The opinions of the majority are perceived as customary by the majority (and others), and custom in turn sustains an illusion that the opinions of the majority are true. This vicious circle fuels the imposition of the views of the majority upon the minority “under the penalties of law or opinion”. Mill calls this influence the “yoke of opinion”, and explains that this coercion interferes with the liberty of opinion of the individual. This interference with liberty of opinion strikes at the heart of Mill’s Greatest Happiness principle, which Mill alludes to in On Liberty:

If [the individual acquiesces in the will of others, against his inclinations,] it dulls and blunts the whole nature. …individuality is the same thing with development, and…it is only the cultivation of individuality which produces, or can produce, well-developed human beings.

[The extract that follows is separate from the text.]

DFT results

[OFR2] Ru2CoAl3 (Cmmm): density of states within about 0.2 eV of the Fermi level = 0.738 states/eV per atom
[sX-LDA] hcp In, relaxed from Cmcm: density of states within about 0.2 eV of the Fermi level = 0.432 states/eV per atom, mean Fermi velocity = 14.14 10⁵ m/s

Liberty of opinion and individuality are inseparable, so when one is suppressed, so is the other. Therefore, the tendency of the majority to impose its views on others is directly opposed to the cultivation of individuality and the full development of individuals. Tyranny of the majority also damages the development of individuals composing the majority; by suppressing dissenting opinions, the society becomes credulous and “truth itself ceases to have the effect of truth”.

 

The greatest similarity between these accounts is a tension between social equilibrium and individual development. Rousseau’s social equilibrium is an economic equilibrium, where each member of society has possessions, property, and other riches comparable to those of every other member of society, and each member recognizes and is recognized by every other member. This equilibrium is unstable, for when any individual is impelled by corrupt amour-propre to deviate from the equilibrium and acquire more possessions, property, or riches than other members of society, the delicate symmetry of social status is destroyed, and it is only restored when all other members of society similarly increase their wealth. As the stakes are raised higher and higher, individuals must participate in certain vices, such as exploiting the poor, just to “stay in the game.”

 

Mill’s social equilibrium is idealogical in nature. It arises when everyone is as certain as possible that their opinions are correct, and no one can be as certain as possible about their own opinions as long as someone else holds a dissenting opinion. This gives us a desire to persuade others that our opinions are correct, and in a democratic society where the will of the majority exerts the greatest legal and social influence, systemic coercion of opinion—tyranny of the majority—occurs unless we take certain precautions. Just as with Rousseau, we see a tension between social equilibrium and individual development—Mill calls his equilibrium “custom,” and claims that it opposes individual development on nearly all fronts.

 

The essential differences between Rousseau and Mill on the issue of the corruption of the individual by society is that Mill’s argument is much more forceful. Firstly, Rousseau seems to be going out on a limb with a lot of Romantic conjecture—“I see [early man]…slaking his thirst at the first brook: finding his bed at the foot of the tree which afforded him a repast; and, with that, all his wants supplied”. Mill, on the other hand, describes the corruption of the individual in terms that we still use to describe ourselves in contemporary social situations. In On the Subjection of Women, Mill substantiates his claims about custom and coercion with examples from his society of the tension between customary opinions of women and the development of women as individuals.

 

More importantly, Mill’s account is much more forceful because he shows how social life can corrupt individuals at the idealogical level, ruining the individual to such an extent that truth loses its meaning. For Rousseau, social life can turn strong, courageous individuals into indolent, dependent, covetous fools, but this indicates more of a value imbalance than a loss of truth itself. For these reasons, I find Mill’s account more persuasive.